As SpaceNews, CNN, and others report, Tito, now 82, and his wife Akiko, have both inked a deal to travel on a one-week journey aboard SpaceX’s Starship spacecraft, along with up to 10 other paying passengers. They will be flying a path that will take them around the far side of the moon and slingshot them back home. The amount Tito and his wife are paying for their seats aboard the ship has not been disclosed.

The Starship is a 50 m (164 ft.) tall stainless steel spacecraft that launches atop SpaceX’s 69 m (226 ft.) Super Heavy booster. While the the rocket has never flown before, SpaceX hopes to launch it on its first, uncrewed Earth-orbital mission as early as next month. Following that, the Starship-Super Heavy pair will make its first crewed flight—also Earth orbital—in 2024 or 2025. Tito’s circumlunar flight would come sometime after that.

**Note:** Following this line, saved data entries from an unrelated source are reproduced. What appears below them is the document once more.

hybrid DFT (HSE06) run on CoAu2AgIn(11-20) slab [P3m1, no. 156], thickness t = 6.5 Å (remark: doubtful: it includes the strain energy of another functional's geometry) finished: surface energy = 0.8 J/m²
HISS run on WSi(110) slab [P4/nmm, no. 129], thickness t = 11.2 Å finished: work function = 4.6 eV
DFT (r2SCAN) run on TiCuGeSi(100) slab [P4/nmm, no. 129], thickness t = 5.4 Å finished: surface energy = 2.0 J/m²
SOGGA run on LaYAg2(110) slab [Fm-3m, no. 225], thickness t = 10.4 Å finished: calculated band gap = 0.0 eV
HISS+SOC run on Mg3Y2CuAu [Amm2, no. 38] finished: calculated band gap = 0.0 eV
PET-OMat-S (machine-learned potential) run on ordered NbAs0.5P0.5 [Imm2, no. 44] (remark: without LO-TO splitting) finished: highest zone-center phonon frequency = 359 cm⁻¹
DFT-LDA run on Ca4CdAg3 [Im-3m, no. 229] finished: density of states within about 0.4 eV of the Fermi level = 0.712 states/eV per atom
DFT-LDA run on Pd3Ni [P63/mmc], (0001) surface, 6.6 Å film finished: density of states within about 0.2 eV of the Fermi level = 2.018 states/eV per atom, spin polarisation near the Fermi level = -70.78 %, largest spin moment on one atom = 1.010 μB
Simulation summary

At the r2SCAN level, BaGa₂GeS₆ (No. 1) shows a stiffness coefficient c24 of 4.5 GPa, a stiffness coefficient c25 of 1.8 GPa, a stiffness coefficient c26 of -8.3 GPa, a stiffness coefficient c34 of -3.4 GPa, a stiffness coefficient c35 of 6.4 GPa and a stiffness coefficient c36 of 1.9 GPa.

At the r2SCAN level, BaAgF₅ (No. 2) shows a stiffness coefficient c24 of -7.6 GPa, a stiffness coefficient c25 of 0.8 GPa, a stiffness coefficient c26 of 9.2 GPa, a stiffness coefficient c34 of 13.4 GPa, a stiffness coefficient c35 of -0.7 GPa and a stiffness coefficient c36 of -0.2 GPa.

Computed values

A Ga atom (bonded to 5 O; 3.17 Å from the defect) at an O vacancy (charge +2; the missing O was bonded to 2 In, 1 Ga and 1 Zn; nearest metals In at 2.3 Å, In at 2.3 Å, Zn at 2.5 Å, Ga at 2.9 Å and Ga at 3.2 Å) in amorphous InGaZnO4 was studied in r²SCAN (remark: such values missed their lab check; a learned potential made the glass), where its C_Q(⁷¹Ga) equals -14.9 MHz and its ηQ equals 0.42.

1. SrZn(CO3)2 (P-4n2), species: CO2, start: crystal: r2SCAN (remark: the crystal is unstable) CO$_{2}$ release energy 0.22 eV per molecule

Calculations on P substituting for S in tetragonal Ag2CuS4Sb [I-42m, tetragonal] (substituted fraction x = 1/16) with r2SCAN yield a density of states within about 0.4 eV of the Fermi level of 0.248 states/eV per atom.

Just this week, SpaceX rolled the Super Heavy booster out to the launch pad at its Boca Chica, Texas, launch base, and stacked the Starship spacecraft on top. It was the first time the two segments of the giant machine had been mated. Together they make a formidable sight, towering 120 m (394 ft.) high—or a good seven stories taller than NASA’s mega moon rocket, the Space Launch System (SLS). Starship is also significantly more powerful than the SLS. Starship’s 33, methane-fueled engines put out 7.2 million kg (16 million lb.) of thrust, nearly double that of NASA’s 6-engine rocket, which produces 4 million kg (8.8 million lb.).

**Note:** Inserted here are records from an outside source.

Formula & Symmetry & Case & Functional & Remark & Surface energy [J/m2] \\
\hline
orthorhombic BaRh(0 1 0) slab & Cmcm & - & r2SCAN+rVV10 & - & 0.45 \\
CeNiTeO6 & P42nm & (210) surface & r2SCAN+U & may be polar & 1.13 \\
D019 Ti₃Ga(101̄0) slab & P6₃/mmc & - & DFT (PBEsol) & - & 2.11 \\
monoclinic ordered In₀.₇₅Ga₀.₂₅N(3 1 3̄) slab & Cm & - & DFT (r2SCAN) & - & 1.50 \\
LaSc3Te6 & P21/m & (20-1) surface & DFT (r2SCAN) & - & 0.47 \\
monoclinic K₂Ta₃Cl₉(1 1 2̄) slab & C2/m & - & DFT (r2SCAN) & - & 0.15 \\
monoclinic Cu₂HgGeSe₂S₂(0 0 1) slab & C2 & - & DFT (r2SCAN) & - & 0.39 \\
In3AlCl6 & Cmc21 & (110) surface & r2SCAN+rVV10 & - & 0.11 \\
BaCuSi2O6 & I4/mmm & (001) surface & DFT (r2SCAN) & may be polar & 1.38 \\
tetragonal FeCo₃Al₂(1 0 2) slab & P4/mmm & - & r2SCAN+rVV10 & - & 2.87 \\
trigonal ScPt₂In₂(011̄2) slab & P3̄m1 & - & r2SCAN+rVV10 & - & 1.47 \\
hexagonal LuInO₃(213̄0) slab & P6₃cm & - & DFT (r2SCAN) & - & 1.14 \\
perovskite gadolinium indate(1 1 0) slab & - & - & DFT (r2SCAN) & - & 1.48 \\
CdCr2Te4 & Fd-3m & (110) surface & DFT (r2SCAN) & may be polar & 0.54 \\
hexagonal WSi2 & P6222 & (10-12) surface & DFT (r2SCAN) & - & 2.01 \\
monoclinic Na₂MgSiO₄(1 0 0) slab & Pc & - & DFT (r2SCAN) & may be polar & 1.09 \\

Tito will make his journey aboard an identical machine—indeed, it could be the exact same one, since both the Starship and Super Heavy are designed to be reusable. In some respects, he surprised himself by deciding to make the trip at all. Until recently, he said in a call with reporter, he had hadn’t been planning to return to space, but, “over time, watching the developments of SpaceX and just what they were doing fascinated me.”

Last year, he began discussions with SpaceX, and told the company he would like to fly again, though not merely to the ISS. “‘I would be interested in going to the moon,'” he recalls saying. “And then I looked over to Akiko, and we had a little eye contact, and she goes, ‘Yeah, me too.’”

For the record, Tito says that after this mission, he really, truly will be retiring from the spaceflight game.